On Tue, Mar 05, 2024 at 11:29:22AM +0000, Matthew Auld wrote:
> On 04/03/2024 18:21, Rodrigo Vivi wrote:
> > The gem page fault is one of the outer bound protections where
> > we want to ensure that the hardware is in D0 before proceeding
> > with memory access. Let's convert it towards the xe_pm_runtime
> > functions directly so we can then convert the mem_access to be
> > inner protection only and then Kill it for good.
> > 
> > Signed-off-by: Rodrigo Vivi <rodrigo.vivi at intel.com>
> 
> Not strictly related to this, but FYI there is:
> 
> https://gitlab.freedesktop.org/drm/xe/kernel/-/issues/1100
> https://gitlab.freedesktop.org/drm/xe/kernel/-/issues/1300
> 
> Which is on the GPU fault path. Looks like VM is maybe nuked before the
> worker can process the fault from the GuC? In that case there no RPM ref.

not related indeed, but a true issue.
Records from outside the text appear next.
Compound	Symmetry	System	Functional	Remark	Result
Al2Se3 (aluminum selenide)	#44	-	TASK	-	reciprocal of the direction-averaged inverse hole effective mass 0.972 m_0
In4NSb3	#160	pressure: 3 GPa	r2SCAN	-	cell length a 4.281 Å; c-axis length 42.94 Å; density ρ 6.128 g cm⁻³; mean nearest-neighbour distance 2.549 Å; smallest first-neighbour distance of antimony 2.718 Å; maximum distance from Sb to its first-shell neighbors 2.806 Å
NaInSb	#1	-	PET-OMAD-S (machine-learned potential)	-	bulk modulus B_0 24 GPa
Cs2Mg2KTlTe4	#8	-	HSE06	-	V/N 43.1 Å3/atom
Sr2ZrTiN4	#99	-	r2SCAN	-	elastic stiffness coefficient c33 178.2 GPa; elastic stiffness coefficient c44 55.20 GPa; Hill-averaged Poisson ratio 0.313
YbFe2O4	#12	-	PBEsol	-	ΔH_f -1.93 eV/atom
Na2HgSiS3Se	#8	-	r2SCAN	-	ΔH_f -0.88 eV/atom
As5P	-	2D slab	HSE06	doubtful	electron affinity χ 3.55 eV
HfRh6Ga	#123	-	r²SCAN-L	doubtful: it includes the strain energy of another functional's geometry	ΔH_f -0.51 eV/atom
SiSSe	#14	[001] axis strained by +2%, remaining dimensions unchanged	r²SCAN+D3(BJ)	-	electron band mass 0.73 m_0
MgNiC2O6	#148	-	MACE-MPA-0 (machine-learned potential)	-	V/N 9.4 Å3/atom
Ba2Cu2AsSbF2	P4mm	-	PBEsol+U	-	average DOS within approximately ±0.2 eV of the Fermi level 0.359 states/eV per atom
Ba2In	#189	-	HSE12	without LO-TO splitting	ω_max(Γ) 101 cm^-1
trigonal Se	P3121	-	r²SCAN+D3(BJ)	doubtful: it relaxed to a cell whose proportions differ from the given one's by over 8%	electron band mass 0.22 m_0
Fe3Co2	#15	-	PBEsol	-	bulk modulus B_0 312 GPa
Be3HgS4	#215	-	SevenNet-0 (machine-learned potential)	-	V/N 17.4 Å3/atom
Ti4PtS10	#12	-	MS0	-	computed smallest valence-to-conduction band gap at the same k-point 0.707 eV
CuAl2S3I	#8	+3% [100] uniaxial strain	HSE06	-	computed smallest valence-to-conduction band gap at the same k-point 2.835 eV; strain energy per atom 4.791 meV/atom; uniaxial stress (tension positive) 2.241 GPa
ZnWO4 (zinc tungstate)	#13	[001] axis strained by +2%, remaining dimensions unchanged	HSEsol	-	computed VBM–CBM gap 4.38 eV
C4Br2F6Te	#15	-	SevenNet-0+D3(BJ) (machine-learned potential)	without LO-TO splitting	ω_max(Γ) 1686 cm^-1
Au2SO3	#14	-	PBEsol	-	V/N 16.5 Å3/atom
LiLuNiSn	#216	-	r2SCAN	-	reciprocal of the direction-averaged inverse hole effective mass 0.256 m_0
Sr2TeI2	#166	-	SevenNet-0+D3(BJ) (machine-learned potential)	-	bulk modulus B_0 18 GPa
P3Se4	#166	-	rVV10	without LO-TO splitting	ω_max(Γ) 278 cm^-1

DFT results

CaRh<sub>2</sub>Al<sub>9</sub> (P6/mmm)
functional: r²SCAN
colour parameter L*: 82
color coordinate a*: -1
yellowness (b*): -3
CIELAB chroma: 3

LaRu<sub>2</sub>Zn<sub>2</sub>B (P4/mmm)
functional: r²SCAN
colour parameter L*: 74
color coordinate a*: 0.00
yellowness (b*): 1
CIELAB chroma: 1

CuSn<sub>4</sub> (I4/mmm)
functional: r²SCAN
colour parameter L*: 95
color coordinate a*: -1
yellowness (b*): 1
CIELAB chroma: 2

CuGa (C2/m)
functional: r²SCAN
colour parameter L*: 85
color coordinate a*: 2
yellowness (b*): -1
CIELAB chroma: 2

C14 HfFe2 (P63/mmc)
functional: r²SCAN
colour parameter L*: 82
color coordinate a*: -3
yellowness (b*): 4
CIELAB chroma: 5

BaSn<sub>3</sub>As<sub>3</sub> (R-3)
functional: r²SCAN+rVV10
colour parameter L*: 68
color coordinate a*: -5
yellowness (b*): -5
CIELAB chroma: 7

YCoIr (Imma)
functional: r²SCAN
colour parameter L*: 80
color coordinate a*: 1
yellowness (b*): 0.00
CIELAB chroma: 1

La3RuTl (P63/m)
functional: r²SCAN
colour parameter L*: 76
color coordinate a*: 5
yellowness (b*): 1
CIELAB chroma: 5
DFT results

According to DFT-HSE06, Li<sub>3</sub>Al (space group Fm-3m) has a density of states within about 0.2 eV of the Fermi energy of 0.356 states/eV per atom and an average Fermi velocity of 9.393 10⁵ m/s.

r2SCAN gives Ba4Pb3S8Sn (space group P1) an electron effective mass of 0.38 mₑ.
vdW-DF-cx gives MgCdZn2O4 (space group Amm2) an electron effective mass of 0.19 mₑ.
PBEsol predicts that Cs3La2LuS6 (space group C2/m) (remark: doubtful) has an electron effective mass of 0.53 mₑ.
PBEsol predicts that Al3CdGaMgO8 (space group R3m) has an electron effective mass of 0.31 mₑ.
PBE predicts that BaCaO12Pb2Ti4 (space group Amm2) (remark: doubtful) has an electron effective mass of 0.93 mₑ.
AM05 gives GeN2OTi (space group Cc) (remark: doubtful) an electron effective mass of 2.04 mₑ.
PBE+D3(BJ) predicts that S3TeW2 (space group Pmn21) (remark: doubtful) has an electron effective mass of 0.53 mₑ.
r2SCAN predicts that BaO6SrZr2 (space group R3m) has an electron effective mass of 0.53 mₑ.
PBEsol gives MgO6Si2Zn (space group I222) an electron effective mass of 0.49 mₑ.
LDA predicts that Cs4Sb3P3 (space group Cm) has an electron effective mass of 0.65 mₑ.
PBEsol predicts that Au2KNa5O2 (space group I4/mmm) has an electron effective mass of 0.26 mₑ.
optB86b-vdW gives AlIn2N6Sc3 (space group Cm) an electron effective mass of 0.51 mₑ.
PBEsol predicts that SSe3Tl3V (space group R3m) (remark: doubtful) has an electron effective mass of 1.35 mₑ.
r2SCAN+rVV10 gives a two-dimensional (2D) nanosheet of S3SeW2 (space group Pm) (2 monolayers) an electron effective mass of 0.31 mₑ.
optB88-vdW predicts that a sheet of α-SnSe (space group Pnma) (1 layer) (remark: doubtful) has an electron effective mass of 0.18 mₑ.
r2SCAN+rVV10 gives a two-dimensional (2D) nanosheet of CrGeTe3 (space group R-3) (number of layers: 1) an electron effective mass of 0.34 mₑ.
PBE+D4 predicts that Li4SSe (space group R-3m) has an electron effective mass of 0.43 mₑ.
LDA gives CdSe5Zn4 (space group Cm) an electron effective mass of 0.07 mₑ.
PBEsol+D3(BJ) gives a sheet of InTe (space group R3m) (1 layer) an electron effective mass of 0.14 mₑ.
PBE gives Mg2TiGeO6 (space group R3) an electron effective mass of 1.26 mₑ.
PBEsol gives Cs3H4Rb (space group Pm-3m) an electron effective mass of 0.47 mₑ.
PBEsol predicts that Zn5SSe3Te (space group Imm2) has an electron effective mass of 0.10 mₑ.
vdW-DF2 gives GaInO14Sc2Si4 (space group C2) an electron effective mass of 0.61 mₑ.
r2SCAN gives AlGaLa2O6 (space group R-3) an electron effective mass of 1.20 mₑ.
revTPSS gives PbSSnTe (space group R3m) (remark: doubtful: the gap is so narrow that the bands may be inverted) an electron effective mass of 0.12 mₑ.
PBE+D3(BJ) predicts that Mg4SSe2Te (space group I-42m) has an electron effective mass of 0.21 mₑ.
PBE gives Ge3Sn3N8 (space group Pm) an electron effective mass of 0.14 mₑ.
SCAN predicts that GeO12Si4Sn (space group C2) has an electron effective mass of 0.60 mₑ.
PBE gives Mg2S6SeTeZn6 (space group Cm) an electron effective mass of 0.16 mₑ.
PBE predicts that N4NaScZn4 (space group P2/m) has an electron effective mass of 0.15 mₑ.
r2SCAN+rVV10 gives a two-dimensional (2D) nanosheet of 2H-SSeW (2 monolayers) an electron effective mass of 0.60 mₑ.
PBE+D3(BJ) predicts that Mo3S5Se (space group Cm) (remark: doubtful) has an electron effective mass of 0.60 mₑ.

Calculated properties

Mg₄CuZn (100) surface (space group I422), 13.1-Å-thick slab / PBEsol / surface formation energy: 1.03 J m⁻²
K₂N₂Cl (010) surface (space group C2/m), 12.6-Å-thick slab / HSE06 (remark: doubtful: it includes the strain energy of another functional's geometry) / surface formation energy: 0.22 J m⁻²
In₂Se (101̄0) surface (space group P3̄m1), 10.5-Å-thick slab / PET-MAD-S 1.6 (machine-learned potential) / surface formation energy: 0.29 J m⁻²
Fe2Co5Ge (space group Pbam), (100) surface, 9.7 Å film / PBEsol / surface formation energy: 2.67 J m⁻²
HfSeTe (110) surface (space group F4̄3m), 11.0-Å-thick slab / PBEsol / surface formation energy: 0.44 J m⁻²
L12-ordered CoPt₃ (111) surface, 8.8-Å-thick slab / optB88-vdW (remark: doubtful: it includes the strain energy of another functional's geometry) / surface formation energy: 1.98 J m⁻²
Ta₄W₅ (101̄0) surface (space group P3̄m1), 15.7-Å-thick slab / r2SCAN / surface formation energy: 3.54 J m⁻²
Cs₂SrZn₂Se₄ (010) surface (space group C2/m), 8.5-Å-thick slab / PBEsol / surface formation energy: 0.45 J m⁻²
LiYCu₂P₂ (101̄0) surface (space group P3̄m1), 3.4-Å-thick slab / optB88-vdW (remark: doubtful: it includes the strain energy of another functional's geometry) / surface formation energy: 1.72 J m⁻²
IrNiCu₂ (110) surface (space group P4mm), 3.7-Å-thick slab / r2SCAN / surface formation energy: 2.26 J m⁻²
LaYO₂Te (100) surface (space group I4mm), 6.0-Å-thick slab / PBEsol / surface formation energy: 1.25 J m⁻²
HgMgTe₂ (112̄0) surface (space group R3m), 9.2-Å-thick slab / revTPSS (remark: doubtful: it includes the strain energy of another functional's geometry) / surface formation energy: 0.21 J m⁻²
MgAg2Cu (space group I4/mmm), (100) surface, 8.0 Å film / r2SCAN+D3(BJ) / surface formation energy: 1.46 J m⁻²
Co₃GaAl₂ (110) surface (space group P4/mmm), 8.0-Å-thick slab / HSE06 (remark: doubtful: it includes the strain energy of another functional's geometry) / surface formation energy: 2.26 J m⁻²
CdInPSe (112̄0) surface (space group R3m), 4.2-Å-thick slab / r2SCAN / surface formation energy: 0.44 J m⁻²
double perovskite Ca₂ScOsO₆ (010) surface, 11.2-Å-thick slab / HISS (remark: not the ground state; doubtful: it includes the strain energy of another functional's geometry) / surface formation energy: 1.66 J m⁻²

Computed values

When LiAlTe2 [#122] is calculated with DD-RSH-CAM with spin-orbit coupling, the calculated energy gap is 3.31 eV. When Mg6GeO8 [#225] is calculated with DFT-HSE06, the calculated energy gap is 6.18 eV.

DFT results

Crystal & System & Functional & Remark & Activation barrier relative to the adsorbed reactant [eV] \\
\hline
reaction H2* → 2 H* on Ru(0001) precovered with 1.9 dmbd per nm² & 1.59 nm² cell, dmbd: 2,3-dimethylbutadiene & r2SCAN+rVV10//rev-vdW-DF2 & the same calculation in rev-vdW-DF2 missed its lab check on clean surfaces' barriers; an adsorbed state may be short-lived & 0.00 \\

{"compound": "HgTl2ClF", "space_group": "I-4m2", "method": "PET-MAD-S 1.6 (machine-learned potential)", "remark": "doubtful: the cell and its end members may not have kept one structure", "energy of mixing ΔE_mix (reference states: HgTl2F2 and HgTl2Cl2, both in space group I4/mmm) [meV/atom]": 100.8}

Q: What does PET-OMat-S (machine-learned potential) give for MgScAu2Si2 [P-6m2]?
A: The lowest optical phonon at the zone centre (negative if imaginary) is 70.94 cm⁻¹.

Q: What does SevenNet-0 (machine-learned potential) give for Ga2Ir2LaSr [No. 164]?
A: The lowest optical phonon at the zone centre (negative if imaginary) is 36.10 cm⁻¹.

Q: What does SevenNet-l3i5 (machine-learned potential) give for LuLaO3 [No. 194]?
A: The lowest optical phonon at the zone centre (negative if imaginary) is 57.04 cm⁻¹.

Task: estimate the DFT (PBEsol) result for ScGe3 [No. 63].
Answer: lowest optical phonon at the zone centre (negative if imaginary) 64.14 cm⁻¹

Q: What does PET-OMat-S (machine-learned potential) give for InLa8Mg2 [No. 12]?
A: The lowest optical phonon at the zone centre (negative if imaginary) is 39.92 cm⁻¹.

Task: estimate the PET-MAD-S 1.6 (machine-learned potential) result for Zn5NbZr4 [No. 123].
Answer: lowest optical phonon at the zone centre (negative if imaginary) 54.43 cm⁻¹

Q: What does EAM (force field) give for W7Mo5 [C2/m]?
A: The lowest optical phonon at the zone centre (negative if imaginary) is 95.82 cm⁻¹.

Task: estimate the DFT (PBEsol) result for Ti3PN [No. 63].
Answer: lowest optical phonon at the zone centre (negative if imaginary) 188.9 cm⁻¹

Q: What does PET-OMAD-S (machine-learned potential) give for YScPd2Ga2 [P-3m1]?
A: The lowest optical phonon at the zone centre (negative if imaginary) is 75.67 cm⁻¹.

Q: What does DFT (PBEsol) give for MoPd2Au2 [P-3m1]?
A: The lowest optical phonon at the zone centre (negative if imaginary) is 34.02 cm⁻¹.

Task: estimate the PET-MAD-S 1.6 (machine-learned potential) result for Ti3NbC2N2 [R3m].
Answer: lowest optical phonon at the zone centre (negative if imaginary) 122.3 cm⁻¹

Q: What does SevenNet-0 (machine-learned potential) give for ZnRhCa [No. 62]?
A: The lowest optical phonon at the zone centre (negative if imaginary) is 49.27 cm⁻¹.

Q: What does PET-OMat-S (machine-learned potential) give for PbRhZrLi [No. 216]?
A: The lowest optical phonon at the zone centre (negative if imaginary) is 141.6 cm⁻¹.

Q: What does DFT (PBEsol) give for Al5Pt4Rh [No. 83]?
A: The lowest optical phonon at the zone centre (negative if imaginary) is 39.15 cm⁻¹.

Q: What does DFT (PBEsol) give for HgAg2GeS3Te [No. 8]?
A: The lowest optical phonon at the zone centre (negative if imaginary) is 21.63 cm⁻¹.

Q: What does DFT (PBEsol) give for Sr2N2Cl [C2/c]?
A: The lowest optical phonon at the zone centre (negative if imaginary) is 77.92 cm⁻¹.

Task: estimate the SevenNet-l3i5 (machine-learned potential) result for Cu3InO2 [No. 64].
Answer: lowest optical phonon at the zone centre (negative if imaginary) 25.35 cm⁻¹

Task: estimate the PET-OMat-S (machine-learned potential) result for Zr3Hf2C2N3 [No. 139].
Answer: lowest optical phonon at the zone centre (negative if imaginary) 93.28 cm⁻¹

Task: estimate the r2SCAN meta-GGA result for CuGdO3 [No. 62].
Answer: lowest optical phonon at the zone centre (negative if imaginary) 76.84 cm⁻¹

Q: What does DFT (PBEsol) give for FeMnBaP2 [No. 119]?
A: The lowest optical phonon at the zone centre (negative if imaginary) is 105.1 cm⁻¹.

Q: What does DFT (PBEsol) give for CdCa2AsSb [No. 36]?
A: The lowest optical phonon at the zone centre (negative if imaginary) is 52.53 cm⁻¹.

Q: What does PET-MAD-S 1.6 (machine-learned potential) give for MoHfSi4 [No. 123]?
A: The lowest optical phonon at the zone centre (negative if imaginary) is 136.7 cm⁻¹.

Task: estimate the EAM (force field) result for Pt4Ta [No. 87].
Answer: lowest optical phonon at the zone centre (negative if imaginary) 80.11 cm⁻¹

Task: estimate the DFT (PBEsol) result for CsK2Au2 [Cmc21].
Answer: lowest optical phonon at the zone centre (negative if imaginary) 19.05 cm⁻¹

compound & symmetry & system & method & HSE06 donor charge transition level below the conduction band minimum [eV] & HSE06-calculated depth of the deepest anion vacancy defect level, measured from the nearer of the VBM and CBM [eV] \\
\hline
TlSr$_2$TaO$_6$ & P2$_1$/c & O vacancy defect & the study of a defect in HSE06 (with r2SCAN's lattice and size correction) & 1.58 & 1.58 \\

{"compound": "AlNiNd", "space_group": "#189", "system": "pair: Al Ni", "method": "PET-OMat scaled to r2SCAN, in a cluster expansion on structures that the potential relaxed and DFT didn't", "share of antisites at 1000 K by a learned potential's cluster expansion, scaled to DFT [%]": 0.1, "ordering energy by a learned potential's cluster expansion, scaled to DFT [meV per atom]": 162}
{"compound": "SnIn2ZnSb4", "space_group": "#121", "system": "pair: In Sn", "method": "PET-MAD, in a cluster expansion on structures that the potential relaxed and DFT didn't", "remark": "not scaled to DFT", "share of antisites at 1000 K by a learned potential's cluster expansion, scaled to DFT [%]": 66.7, "ordering energy by a learned potential's cluster expansion, scaled to DFT [meV per atom]": 5}
{"compound": "Rh2HfGd", "space_group": "#123", "system": "pair: Gd Hf", "method": "PET-OMATPES scaled to r2SCAN, in a cluster expansion on structures that the potential relaxed and DFT didn't", "remark": "from a poor fit", "share of antisites at 1000 K by a learned potential's cluster expansion, scaled to DFT [%]": 32.3}
{"compound": "Co3FeB4", "space_group": "#6", "system": "pair: Co Fe", "method": "PET-OMATPES, in a cluster expansion on structures that the potential relaxed and DFT didn't", "remark": "not scaled to DFT", "share of antisites at 1000 K by a learned potential's cluster expansion, scaled to DFT [%]": 75, "ordering energy by a learned potential's cluster expansion, scaled to DFT [meV per atom]": 1}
Calculated properties

free-standing (101) slab of polar orthorhombic (Pca21) Hf0.5Zr0.5O2 with 16 cation layers, clean slab, c as the polar axis, Hf layers alternating with Zr layers by r²SCAN+rVV10 (remark: not checked against measurements; it may have no barrier to the lower form; only metastable) -> interplanar spacing of cation planes 13 and 14, indexed from the surface the polarization points toward 1.876 Å, interplanar spacing of cation planes 14 and 15, indexed from the surface the polarization points toward 1.936 Å, interplanar spacing of cation planes 15 and 16, indexed from the surface the polarization points toward 1.607 Å
free-standing (101) slab of polar orthorhombic (Pca21) HfO2 with 16 cation layers, without surface passivation, polar axis along [001], surfaces designated by the film's polarization as cut by r²SCAN+rVV10 (remark: not checked against measurements; the film left that phase as it relaxed, and what it became depends on the search; the phase may yet survive in DFT; a lower form may have been missed) -> interplanar spacing of cation planes 13 and 14, indexed from the surface the polarization points toward 1.503 Å, interplanar spacing of cation planes 14 and 15, indexed from the surface the polarization points toward 2.199 Å, interplanar spacing of cation planes 15 and 16, indexed from the surface the polarization points toward 1.306 Å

Part of that is the guc_ct
refactor that we need to to...  on the g2h processing.

one idea that is crossing my mind is the to perhaps queue the interrupt
job in a same ordered queue, right after the get_resume one... with this
we could have this g2h and perhaps even enable more irq cases and allow
display hotplug for instance. thoughts?

also, for this patch itself, are you okay with this if the lockdep is okay?

> 
> > ---
> >   drivers/gpu/drm/xe/xe_bo.c | 5 +++--
> >   1 file changed, 3 insertions(+), 2 deletions(-)
> > 
> > diff --git a/drivers/gpu/drm/xe/xe_bo.c b/drivers/gpu/drm/xe/xe_bo.c
> > index 6603a0ea79c5..def68528cd40 100644
> > --- a/drivers/gpu/drm/xe/xe_bo.c
> > +++ b/drivers/gpu/drm/xe/xe_bo.c
> > @@ -22,6 +22,7 @@
> >   #include "xe_gt.h"
> >   #include "xe_map.h"
> >   #include "xe_migrate.h"
> > +#include "xe_pm.h"
> >   #include "xe_preempt_fence.h"
> >   #include "xe_res_cursor.h"
> >   #include "xe_trace.h"
> > @@ -1144,7 +1145,7 @@ static vm_fault_t xe_gem_fault(struct vm_fault *vmf)
> >   	int idx, r = 0;
> >   	if (needs_rpm)
> > -		xe_device_mem_access_get(xe);
> > +		xe_pm_runtime_get(xe);
> >   	ret = ttm_bo_vm_reserve(tbo, vmf);
> >   	if (ret)
> > @@ -1184,7 +1185,7 @@ static vm_fault_t xe_gem_fault(struct vm_fault *vmf)
> >   	dma_resv_unlock(tbo->base.resv);
> >   out:
> >   	if (needs_rpm)
> > -		xe_device_mem_access_put(xe);
> > +		xe_pm_runtime_put(xe);
> >   	return ret;
> >   }